Thanks for the statistic. It was actually helpful. In the back of my mind I always consider our income average since I stay home and don't contribute monetarily. So - even though he brings home a nice salary we support our family on an average salary for a family of 5, albeit average for 2 working parents...
The average annual salary for individual workers is £26,000 per year and the average annual household income in the UK is about £33,000 a year... your husband is going to be earning more than double this amount.
- 90% of the UK population earns less than £45,000 per year
- 95% earns less than £61,000 per year
- approx. 98% earns less than £70,000 per year
My parents raised 3 kids in the UK (not in London) on about £35,000 a year. They own a 5-bedroom home in the suburbs (south-west England) and they have put all 3 of us through university, plus paid for all of my brothers' sports training and competitions over the years (one brother is a former international gymnast, the other is a badminton player).
My estimate for utilities was for renters insurance, gas, electric, water, tv, phone and internet all together.
I live on my own in a 2-bedroom house (about 120 miles north of London) and my current monthly expenses come to:
Rent: £450
Council tax: £75 (it is only paid 10 months a year though)

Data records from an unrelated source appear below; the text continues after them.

Compound; Space group; Case; observed; Method; Remark; Result
SrRh6Sn3P; P-6m2; -; -; WC; -; DOS near E_F (about ±0.4 eV) 0.458 states/eV per atom
monoclinic ordered MgMnS₁.₅Se₀.₅; Cm; +1% [001] uniaxial strain; -; MS2; -; maximum spin magnetic moment on a single atom 4.346 Bohr magnetons
trigonal Sn₂PtS₃Se₃; P3m1; -0.8% (0001) biaxial strain; -; rev-vdW-DF2; doubtful: the gap is so narrow that the bands may be crossed or inverted; theoretical energy gap 0.07 eV
trigonal BaMg₂P₂O₈; P3̄; -2% (0001) biaxial strain; -; HSE03; -; theoretical smallest valence-to-conduction band gap at the same k-point 6.496 eV
trigonal CaMgCu₂P₂; P3̄m1; -; -; r²SCAN; -; "spectral reflectance at 589 nm 42.13 %; index of refraction n for 589 nm light 4.367; 589 nm extinction coefficient 1.174; index of refraction n for 193 nm light 1.563; 193 nm extinction coefficient 1.894"
Mn2FeNi2CoAl2; P-4m2; -; -; PBEsol+SOC; -; magnetization M 1.11 μB/atom
rhombohedral GaP; R3̄m; -; "GaP (F-43m): refractive index = 3.02; GaP (zincblende, F-43m): electronic permittivity = 9.04"; GGA-PBEsol; doubtful; "mean high-frequency relative permittivity 12.63; orientationally averaged refractive index in the long-wavelength limit 3.554"
tetragonal Ag₅Li₃; P4/mmm; -; -; v2-sregTM; -; DOS near E_F (about ±0.2 eV) 0.344 states/eV per atom
Fe2CoPd; Cmmm; +1% biaxial strain in the (001) plane; -; GGA-PBEsol; -; magnetization M 1.87 μB/atom
monoclinic Te₂O₂SeS; Pm; biaxially strained by +2% in the (001) plane, cell otherwise fixed; -; r2SCAN+D3(BJ); -; effective mass of electrons 0.27 mₑ
Hf2AlO; P63/mmc; -; -; HSE; -; "single-crystal elastic constant C33 249.2 GPa; single-crystal elastic constant C44 114.5 GPa; isotropic Poisson ratio (VRH) 0.238; aggregate compressional wave velocity V_P 5.243 km s⁻¹; polycrystalline shear wave velocity 3.073 km s⁻¹; Debye temperature Θ_D from the average sound velocity 407.6 K"
monoclinic Hg₃SeTe₂; Cm; chemically ordered, Imm2; -; Stillinger-Weber (force field); -; ΔE vs. Cc order 0.287 meV per atom
tetragonal K₂AgBr₇; I4/mmm; -; -; HSE; -; E_form -0.83 eV per atom
monoclinic Ca₄Ni₄Ga; C2/m; -; -; MACE-MPA-0 (machine-learned potential); -; mean atomic volume 20.9 Å³/atom
rhombohedral Pb₄ZnS₄Se; R3m; -; -; TASK; -; theoretical energy gap 1.85 eV
trigonal Sn₂HfSSe₅; P3m1; -; -; rVV10; -; E_form -0.68 eV per atom
Sr2YBiO2Te3; Cm; -2.4% biaxial strain in the (001) plane; -; HSE; -; theoretical energy gap 2.27 eV
monoclinic KAuCdS₂; P2/c; +1% [100] uniaxial strain; -; HSE; -; theoretical energy gap 3.00 eV
tetragonal V₅Ru₄Ir; P4/mmm; -; -; r²SCAN; -; DOS near E_F (about ±0.2 eV) 1.281 states/eV per atom
monoclinic Pb₃Cd₂S₅; C2/m; -; -; LDA; -; hole conductivity effective mass (directional harmonic mean) 0.241 mₑ
hexagonal Mn₄CdGaC₂; P6̄m2; -; -; GGA-PBEsol; -; magnetization M 0.94 μB/atom
TaSTe; F-43m; -; -; AM05; -; theoretical energy gap 0.00 eV
hexagonal Mo₄GaPbC₂; P6̄m2; using the Mo₄GaGeC₂ cell parameters; -; r2SCAN-L; -; DOS near E_F (about ±0.2 eV) 0.538 states/eV per atom
triclinic ordered Hg₀.₅Zn₀.₅Se₀.₁₂₅S₀.₁₂₅Te₀.₇₅; P1; -; -; r²SCAN; -; "length of lattice vector a 8.438 angstrom; b 8.445 angstrom; c lattice constant 8.752 angstrom; D_calc 6.719 g/cm³; average nearest-neighbor distance 2.583 angstrom; shortest Se nearest-neighbour distance 2.465 angstrom"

Renter's Insurance: £5 (covering house contents worth up to £5,000)
Electricity and gas: £50
Water: £20
Broadband internet (10 mb), phone line and satellite TV (with HD box and equivalent of TIVO): £40
Food: £120
Transport: £50
Total = £810 per month.
Obviously, in London and with a family of five, you'll be spending more than this, but I can't see your basic utilities (electricity, gas, water) being all that much more, so it's really going to be your rent/council tax that hikes it up.